Prompt
Where the records below show a line containing "(r2SCAN) | 3.19 |", start copying; end with the line containing "substitution (AlZn) (9-fold", and copy it too.

Exercise material

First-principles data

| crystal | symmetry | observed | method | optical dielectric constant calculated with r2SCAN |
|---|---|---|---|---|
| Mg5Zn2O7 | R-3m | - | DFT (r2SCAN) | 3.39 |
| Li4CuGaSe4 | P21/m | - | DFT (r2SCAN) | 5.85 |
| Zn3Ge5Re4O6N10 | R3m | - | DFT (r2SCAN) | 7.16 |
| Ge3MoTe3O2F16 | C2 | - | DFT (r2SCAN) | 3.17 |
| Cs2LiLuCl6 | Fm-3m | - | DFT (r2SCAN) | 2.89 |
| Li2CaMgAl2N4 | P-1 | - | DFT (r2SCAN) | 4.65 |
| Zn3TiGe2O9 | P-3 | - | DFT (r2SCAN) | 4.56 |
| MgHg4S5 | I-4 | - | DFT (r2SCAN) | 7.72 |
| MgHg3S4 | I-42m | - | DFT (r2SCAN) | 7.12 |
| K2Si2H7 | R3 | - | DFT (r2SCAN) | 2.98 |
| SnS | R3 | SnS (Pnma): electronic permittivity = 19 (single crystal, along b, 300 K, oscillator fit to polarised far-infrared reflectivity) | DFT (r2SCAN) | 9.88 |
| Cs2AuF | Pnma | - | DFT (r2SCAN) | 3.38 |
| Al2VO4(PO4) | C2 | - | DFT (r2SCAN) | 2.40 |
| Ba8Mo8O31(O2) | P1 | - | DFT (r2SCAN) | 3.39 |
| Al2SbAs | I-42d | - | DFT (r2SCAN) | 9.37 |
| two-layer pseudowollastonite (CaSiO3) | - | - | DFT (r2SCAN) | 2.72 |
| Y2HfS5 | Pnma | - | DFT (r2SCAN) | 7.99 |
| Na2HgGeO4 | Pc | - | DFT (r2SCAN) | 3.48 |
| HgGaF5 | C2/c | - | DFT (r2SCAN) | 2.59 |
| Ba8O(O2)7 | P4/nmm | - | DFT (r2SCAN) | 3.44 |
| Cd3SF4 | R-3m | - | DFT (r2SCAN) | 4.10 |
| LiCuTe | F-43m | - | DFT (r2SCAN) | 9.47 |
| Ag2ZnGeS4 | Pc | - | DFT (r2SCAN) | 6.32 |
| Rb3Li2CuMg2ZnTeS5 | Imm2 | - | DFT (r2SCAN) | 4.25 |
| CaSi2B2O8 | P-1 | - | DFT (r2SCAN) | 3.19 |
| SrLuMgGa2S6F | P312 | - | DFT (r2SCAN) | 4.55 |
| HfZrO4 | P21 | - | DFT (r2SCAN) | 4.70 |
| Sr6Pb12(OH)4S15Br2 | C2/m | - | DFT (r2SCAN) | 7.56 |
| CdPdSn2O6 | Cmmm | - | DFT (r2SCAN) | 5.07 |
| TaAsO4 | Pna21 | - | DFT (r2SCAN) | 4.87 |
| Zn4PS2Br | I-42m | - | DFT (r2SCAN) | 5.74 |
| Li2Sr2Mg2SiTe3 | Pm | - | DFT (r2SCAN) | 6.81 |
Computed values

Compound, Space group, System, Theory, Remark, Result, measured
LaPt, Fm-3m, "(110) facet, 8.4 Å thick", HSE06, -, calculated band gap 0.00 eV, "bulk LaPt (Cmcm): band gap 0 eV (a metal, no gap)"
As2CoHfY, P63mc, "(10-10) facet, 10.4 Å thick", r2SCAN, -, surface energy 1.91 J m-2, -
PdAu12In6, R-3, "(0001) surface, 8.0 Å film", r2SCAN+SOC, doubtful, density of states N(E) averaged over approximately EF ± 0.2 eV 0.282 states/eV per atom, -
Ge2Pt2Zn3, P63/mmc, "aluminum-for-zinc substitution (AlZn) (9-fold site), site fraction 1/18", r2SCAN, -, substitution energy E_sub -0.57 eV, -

---

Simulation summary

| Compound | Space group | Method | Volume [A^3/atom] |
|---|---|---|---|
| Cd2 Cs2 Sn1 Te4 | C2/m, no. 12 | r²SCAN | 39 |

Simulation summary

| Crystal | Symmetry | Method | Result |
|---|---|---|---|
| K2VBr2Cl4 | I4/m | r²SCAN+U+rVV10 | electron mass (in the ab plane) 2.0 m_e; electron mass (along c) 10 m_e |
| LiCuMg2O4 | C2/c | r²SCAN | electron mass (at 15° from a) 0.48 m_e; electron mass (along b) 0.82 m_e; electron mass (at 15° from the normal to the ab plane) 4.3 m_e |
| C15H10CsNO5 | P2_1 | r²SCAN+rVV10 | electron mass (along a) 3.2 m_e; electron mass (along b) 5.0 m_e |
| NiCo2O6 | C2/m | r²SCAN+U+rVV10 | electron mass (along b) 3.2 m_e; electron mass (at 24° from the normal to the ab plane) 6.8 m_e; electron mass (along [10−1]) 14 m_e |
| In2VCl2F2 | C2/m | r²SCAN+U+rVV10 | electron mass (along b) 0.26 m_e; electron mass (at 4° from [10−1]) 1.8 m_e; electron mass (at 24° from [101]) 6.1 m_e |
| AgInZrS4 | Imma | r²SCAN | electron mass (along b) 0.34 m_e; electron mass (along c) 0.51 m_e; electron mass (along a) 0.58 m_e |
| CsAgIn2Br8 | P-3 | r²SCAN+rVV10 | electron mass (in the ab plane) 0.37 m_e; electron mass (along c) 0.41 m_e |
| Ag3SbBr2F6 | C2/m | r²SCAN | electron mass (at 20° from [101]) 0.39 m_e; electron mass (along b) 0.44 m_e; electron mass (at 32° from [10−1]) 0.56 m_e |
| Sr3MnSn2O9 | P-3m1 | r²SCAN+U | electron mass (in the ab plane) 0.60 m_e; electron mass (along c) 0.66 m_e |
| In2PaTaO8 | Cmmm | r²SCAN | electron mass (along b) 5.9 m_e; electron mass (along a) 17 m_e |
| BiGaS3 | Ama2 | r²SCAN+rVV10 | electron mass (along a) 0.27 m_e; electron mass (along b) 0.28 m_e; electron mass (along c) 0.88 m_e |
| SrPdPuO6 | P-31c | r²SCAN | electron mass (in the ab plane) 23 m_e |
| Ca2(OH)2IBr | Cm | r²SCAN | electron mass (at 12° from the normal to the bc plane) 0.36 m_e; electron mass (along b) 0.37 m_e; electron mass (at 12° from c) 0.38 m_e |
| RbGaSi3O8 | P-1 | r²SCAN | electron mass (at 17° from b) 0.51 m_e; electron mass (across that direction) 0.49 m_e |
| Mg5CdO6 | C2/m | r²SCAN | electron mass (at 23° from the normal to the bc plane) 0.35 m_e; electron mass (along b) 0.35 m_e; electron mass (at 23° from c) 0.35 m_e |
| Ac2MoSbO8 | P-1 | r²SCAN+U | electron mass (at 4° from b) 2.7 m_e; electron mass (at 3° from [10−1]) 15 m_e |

Answer for this exercise
| CaSi2B2O8 | P-1 | - | DFT (r2SCAN) | 3.19 |
| SrLuMgGa2S6F | P312 | - | DFT (r2SCAN) | 4.55 |
| HfZrO4 | P21 | - | DFT (r2SCAN) | 4.70 |
| Sr6Pb12(OH)4S15Br2 | C2/m | - | DFT (r2SCAN) | 7.56 |
| CdPdSn2O6 | Cmmm | - | DFT (r2SCAN) | 5.07 |
| TaAsO4 | Pna21 | - | DFT (r2SCAN) | 4.87 |
| Zn4PS2Br | I-42m | - | DFT (r2SCAN) | 5.74 |
| Li2Sr2Mg2SiTe3 | Pm | - | DFT (r2SCAN) | 6.81 |
Computed values

Compound, Space group, System, Theory, Remark, Result, measured
LaPt, Fm-3m, "(110) facet, 8.4 Å thick", HSE06, -, calculated band gap 0.00 eV, "bulk LaPt (Cmcm): band gap 0 eV (a metal, no gap)"
As2CoHfY, P63mc, "(10-10) facet, 10.4 Å thick", r2SCAN, -, surface energy 1.91 J m-2, -
PdAu12In6, R-3, "(0001) surface, 8.0 Å film", r2SCAN+SOC, doubtful, density of states N(E) averaged over approximately EF ± 0.2 eV 0.282 states/eV per atom, -
Ge2Pt2Zn3, P63/mmc, "aluminum-for-zinc substitution (AlZn) (9-fold site), site fraction 1/18", r2SCAN, -, substitution energy E_sub -0.57 eV, -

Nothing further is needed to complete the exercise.